PROBLEM DETAILS: Reproduce every line of the material, exactly as given.

AVAILABLE DATA:
_ _ _ _ _ _ _
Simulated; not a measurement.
{"formula": "Ca2ZrVO6", "space_group": "C2/m", "property": "electric field gradients and quadrupole couplings", "method": {"name": "r²SCAN+U (U = 1 eV on V)", "program": "dft", "known_error": "In our tests on 74 crystals, none a known magnet or with a U, 83 quadrupole couplings lay typically 10% from the measured ones, but small ones can be far off, and in four salts with nearly degenerate d orbitals Fe's Mössbauer splittings were mostly 1.6 to 3 times too large."}, "notes": ["The gradients are for atoms at rest. Vzz is the tensor's principal value of largest size. A coupling is the size of eQVzz/h, for the isotope's tabulated quadrupole moment Q (Stone, IAEA, INDC(NDS)-0833, 2021). A site's number counts its element's sites in the structure's order.", "The gradients are those of the magnetic state, whose order, uneven filling of the orbitals or slight distortion can give a site a gradient or an asymmetry that the structure's symmetry forbids. Where it makes a site's atoms differ, the largest is given. An NQR line leaves out the hyperfine field of that order, which would split it.", "The remaining notes are on the crystal's structure and ground state.", "r²SCAN+U can choose the wrong magnetic order, or give one to a crystal that really has none.", "A U can give moments to a compound with one d electron that really has none, as it does the metal SrVO₃, and VO₂, whose ions really pair."], "caution": "The crystal's structure or ground state is in some doubt; see the notes after the results.", "structure": {"cell": {"a": 9.452, "b": 5.589, "c": 5.56, "beta": 125.61}, "sites": [["Ca", "4i", 0.2485, 0, 0.7282], ["Zr", "2a", 0, 0, 0], ["V", "2d", 0, 0.5, 0.5], ["O", "4i", 0.2656, 0, 0.1681], ["O", "8j", 0.0545, 0.2556, 0.3117]], "relaxed_in": "r²SCAN+U (U = 1 eV on V)", "starting_structure": "a calculated one from the Alexandria database"}, "values": {"sites": {"Ca": {"Vzz_1e21_V_per_m2": -2.08, "asymmetry": 0.33, "isotope": "43Ca", "quadrupole_coupling_size_MHz": 2.05, "highest_NQR_line_MHz": 0.435}, "Zr": {"Vzz_1e21_V_per_m2": 4.91, "asymmetry": 0.72, "isotope": "91Zr", "quadrupole_coupling_size_MHz": 20.9, "highest_NQR_line_MHz": 5.79}, "V": {"Vzz_1e21_V_per_m2": 6.76, "asymmetry": 0.04, "Vzz_axis": "towards a neighbouring O", "isotope": "51V", "quadrupole_coupling_size_MHz": 8.5, "highest_NQR_line_MHz": 1.82}, "O1": {"Vzz_1e21_V_per_m2": -1.63, "asymmetry": 0.76, "isotope": "17O", "quadrupole_coupling_size_MHz": 1.01, "highest_NQR_line_MHz": 0.277}, "O2": {"Vzz_1e21_V_per_m2": 2.05, "asymmetry": 0.35, "isotope": "17O", "quadrupole_coupling_size_MHz": 1.27, "highest_NQR_line_MHz": 0.373}}}, "ground_state": {"method": "r²SCAN+U", "program": "dft", "energy_above_hull_meV_per_atom": 40, "magnetic_order": "antiferromagnetic"}, "notes_on_the_results": {"notes": ["By Löwdin's projections, V's d orbitals hold 3.12 electrons, and dxy + dx²−y² − (dxz + dyz)/2 − dz² is +0.63, with z along the axis of Vzz. These counts move charge from anions to cations, so they compare only between sites with like neighbours, and to about 0.03 electron. A positive imbalance makes Vzz more positive, but uneven p orbitals, which aren't counted, often outweigh it.", "The remaining notes are on the crystal's structure and ground state.", "The electrons with a U may settle in several states, and this is the lowest that a search found in this cell."]}, "run_times": {"this_property": ["r²SCAN+U single point with electric field gradients (20 atoms, 192 k-points, spin-polarised): 82 s on 16 vCPUs (AMD EPYC).", "r²SCAN+U single point (20 atoms, 192 k-points, spin-polarised): 83 s on 16 vCPUs (AMD EPYC).", "Together these used 44 vCPU-minutes."]}}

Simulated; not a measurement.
{"formula": "LiGe2MoO6", "space_group": "C2/c", "property": "band gap", "method": {"name": "HSE06, without phonons or spin–orbit coupling", "program": "dft", "known_error": "In our one test on a magnet of a 4d or 5d metal HSE06's gap was about 2 eV wider than the measured one, and in 44 magnetic insulators of 3d metals it missed by 0.7 eV on average."}, "notes": ["Excitations within a partly filled d shell can absorb light far below this gap.", "An atomic sphere holds only a third to three quarters of a 4d or 5d ion's spin.", "Coordinates of k are in the reciprocal axes of the conventional cell.", "The remaining notes are on the crystal's structure and ground state.", "The gap in r²SCAN+U may be too narrow, but a U on Mo or W can also open a gap in a crystal that is really a metal.", "r²SCAN+U can choose the wrong magnetic order, or give one to a crystal that really has none."], "caution": "Some of these results are doubtful; see the notes after them.", "values": {"band_gap_eV": 2.81, "gap_type": "indirect, but nearly direct", "valence_top_at": "zone-boundary point k = (0, 0, 0.5)", "conduction_bottom_at": "Γ", "least_direct_gap_eV": 2.83, "least_direct_gap_at": "Γ", "sizes_of_the_largest_moments_within_atomic_spheres_μB": {"Mo": 1.66}}, "structure": {"cell": {"a": 9.918, "b": 9.057, "c": 5.295, "beta": 103.58}, "sites": [["Li", "4e", 0, 0.2662, 0.25], ["Ge", "8f", 0.1968, 0.4076, 0.7687], ["Mo", "4e", 0, 0.9077, 0.25], ["O", "8f", 0.1196, 0.0893, 0.1423], ["O", "8f", 0.1191, 0.2512, 0.619], ["O", "8f", 0.1427, 0.4393, 1.0604]], "relaxed_in": "r²SCAN+U (U = 2.7 eV on Mo)", "starting_structure": "a calculated one from the Alexandria database"}, "ground_state": {"method": "r²SCAN+U", "program": "dft", "energy_above_hull_meV_per_atom": 0, "band_gap_eV": 2.68, "magnetic_order": "antiferromagnetic"}, "notes_on_the_results": {"notes": ["HSE06 can hold up moments and open a false gap in a compound of a 4d or 5d metal that is really a metal, as many ruthenates and molybdates are.", "The remaining notes are on the crystal's structure and ground state.", "A U works against bonds between atoms of Mo or W, and favours moments in their place. In this crystal, atoms of Mo or W have moments, and their polyhedra share edges or faces. Not all such neighbours really bond. But if these do, their moments, their couplings and the gap may be false, and a form with shorter bonds may be more stable. An oxide may also seem much more stable than it is: of 36 with such moments, the U lowered the energy above the hull in 28, and by over 100 meV per atom in 11."]}, "run_times": {"this_property": ["HSE06 single point with band energies (20 atoms, 36 k-points, bands at 4 k-points, spin-polarised): 66 s on 16 vCPUs (Intel Xeon).", "PBEsol+U single point (20 atoms, 12 k-points, spin-polarised): 11 s on 4 vCPUs (Intel Xeon).", "HSE06 single point (20 atoms, 36 k-points, spin-polarised): 54 s on 16 vCPUs (Intel Xeon).", "Together these used 33 vCPU-minutes."]}}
_ _ _ _ _ _ _
RESPONSE TO THIS TASK:
Simulated; not a measurement.
{"formula": "Ca2ZrVO6", "space_group": "C2/m", "property": "electric field gradients and quadrupole couplings", "method": {"name": "r²SCAN+U (U = 1 eV on V)", "program": "dft", "known_error": "In our tests on 74 crystals, none a known magnet or with a U, 83 quadrupole couplings lay typically 10% from the measured ones, but small ones can be far off, and in four salts with nearly degenerate d orbitals Fe's Mössbauer splittings were mostly 1.6 to 3 times too large."}, "notes": ["The gradients are for atoms at rest. Vzz is the tensor's principal value of largest size. A coupling is the size of eQVzz/h, for the isotope's tabulated quadrupole moment Q (Stone, IAEA, INDC(NDS)-0833, 2021). A site's number counts its element's sites in the structure's order.", "The gradients are those of the magnetic state, whose order, uneven filling of the orbitals or slight distortion can give a site a gradient or an asymmetry that the structure's symmetry forbids. Where it makes a site's atoms differ, the largest is given. An NQR line leaves out the hyperfine field of that order, which would split it.", "The remaining notes are on the crystal's structure and ground state.", "r²SCAN+U can choose the wrong magnetic order, or give one to a crystal that really has none.", "A U can give moments to a compound with one d electron that really has none, as it does the metal SrVO₃, and VO₂, whose ions really pair."], "caution": "The crystal's structure or ground state is in some doubt; see the notes after the results.", "structure": {"cell": {"a": 9.452, "b": 5.589, "c": 5.56, "beta": 125.61}, "sites": [["Ca", "4i", 0.2485, 0, 0.7282], ["Zr", "2a", 0, 0, 0], ["V", "2d", 0, 0.5, 0.5], ["O", "4i", 0.2656, 0, 0.1681], ["O", "8j", 0.0545, 0.2556, 0.3117]], "relaxed_in": "r²SCAN+U (U = 1 eV on V)", "starting_structure": "a calculated one from the Alexandria database"}, "values": {"sites": {"Ca": {"Vzz_1e21_V_per_m2": -2.08, "asymmetry": 0.33, "isotope": "43Ca", "quadrupole_coupling_size_MHz": 2.05, "highest_NQR_line_MHz": 0.435}, "Zr": {"Vzz_1e21_V_per_m2": 4.91, "asymmetry": 0.72, "isotope": "91Zr", "quadrupole_coupling_size_MHz": 20.9, "highest_NQR_line_MHz": 5.79}, "V": {"Vzz_1e21_V_per_m2": 6.76, "asymmetry": 0.04, "Vzz_axis": "towards a neighbouring O", "isotope": "51V", "quadrupole_coupling_size_MHz": 8.5, "highest_NQR_line_MHz": 1.82}, "O1": {"Vzz_1e21_V_per_m2": -1.63, "asymmetry": 0.76, "isotope": "17O", "quadrupole_coupling_size_MHz": 1.01, "highest_NQR_line_MHz": 0.277}, "O2": {"Vzz_1e21_V_per_m2": 2.05, "asymmetry": 0.35, "isotope": "17O", "quadrupole_coupling_size_MHz": 1.27, "highest_NQR_line_MHz": 0.373}}}, "ground_state": {"method": "r²SCAN+U", "program": "dft", "energy_above_hull_meV_per_atom": 40, "magnetic_order": "antiferromagnetic"}, "notes_on_the_results": {"notes": ["By Löwdin's projections, V's d orbitals hold 3.12 electrons, and dxy + dx²−y² − (dxz + dyz)/2 − dz² is +0.63, with z along the axis of Vzz. These counts move charge from anions to cations, so they compare only between sites with like neighbours, and to about 0.03 electron. A positive imbalance makes Vzz more positive, but uneven p orbitals, which aren't counted, often outweigh it.", "The remaining notes are on the crystal's structure and ground state.", "The electrons with a U may settle in several states, and this is the lowest that a search found in this cell."]}, "run_times": {"this_property": ["r²SCAN+U single point with electric field gradients (20 atoms, 192 k-points, spin-polarised): 82 s on 16 vCPUs (AMD EPYC).", "r²SCAN+U single point (20 atoms, 192 k-points, spin-polarised): 83 s on 16 vCPUs (AMD EPYC).", "Together these used 44 vCPU-minutes."]}}

Simulated; not a measurement.
{"formula": "LiGe2MoO6", "space_group": "C2/c", "property": "band gap", "method": {"name": "HSE06, without phonons or spin–orbit coupling", "program": "dft", "known_error": "In our one test on a magnet of a 4d or 5d metal HSE06's gap was about 2 eV wider than the measured one, and in 44 magnetic insulators of 3d metals it missed by 0.7 eV on average."}, "notes": ["Excitations within a partly filled d shell can absorb light far below this gap.", "An atomic sphere holds only a third to three quarters of a 4d or 5d ion's spin.", "Coordinates of k are in the reciprocal axes of the conventional cell.", "The remaining notes are on the crystal's structure and ground state.", "The gap in r²SCAN+U may be too narrow, but a U on Mo or W can also open a gap in a crystal that is really a metal.", "r²SCAN+U can choose the wrong magnetic order, or give one to a crystal that really has none."], "caution": "Some of these results are doubtful; see the notes after them.", "values": {"band_gap_eV": 2.81, "gap_type": "indirect, but nearly direct", "valence_top_at": "zone-boundary point k = (0, 0, 0.5)", "conduction_bottom_at": "Γ", "least_direct_gap_eV": 2.83, "least_direct_gap_at": "Γ", "sizes_of_the_largest_moments_within_atomic_spheres_μB": {"Mo": 1.66}}, "structure": {"cell": {"a": 9.918, "b": 9.057, "c": 5.295, "beta": 103.58}, "sites": [["Li", "4e", 0, 0.2662, 0.25], ["Ge", "8f", 0.1968, 0.4076, 0.7687], ["Mo", "4e", 0, 0.9077, 0.25], ["O", "8f", 0.1196, 0.0893, 0.1423], ["O", "8f", 0.1191, 0.2512, 0.619], ["O", "8f", 0.1427, 0.4393, 1.0604]], "relaxed_in": "r²SCAN+U (U = 2.7 eV on Mo)", "starting_structure": "a calculated one from the Alexandria database"}, "ground_state": {"method": "r²SCAN+U", "program": "dft", "energy_above_hull_meV_per_atom": 0, "band_gap_eV": 2.68, "magnetic_order": "antiferromagnetic"}, "notes_on_the_results": {"notes": ["HSE06 can hold up moments and open a false gap in a compound of a 4d or 5d metal that is really a metal, as many ruthenates and molybdates are.", "The remaining notes are on the crystal's structure and ground state.", "A U works against bonds between atoms of Mo or W, and favours moments in their place. In this crystal, atoms of Mo or W have moments, and their polyhedra share edges or faces. Not all such neighbours really bond. But if these do, their moments, their couplings and the gap may be false, and a form with shorter bonds may be more stable. An oxide may also seem much more stable than it is: of 36 with such moments, the U lowered the energy above the hull in 28, and by over 100 meV per atom in 11."]}, "run_times": {"this_property": ["HSE06 single point with band energies (20 atoms, 36 k-points, bands at 4 k-points, spin-polarised): 66 s on 16 vCPUs (Intel Xeon).", "PBEsol+U single point (20 atoms, 12 k-points, spin-polarised): 11 s on 4 vCPUs (Intel Xeon).", "HSE06 single point (20 atoms, 36 k-points, spin-polarised): 54 s on 16 vCPUs (Intel Xeon).", "Together these used 33 vCPU-minutes."]}}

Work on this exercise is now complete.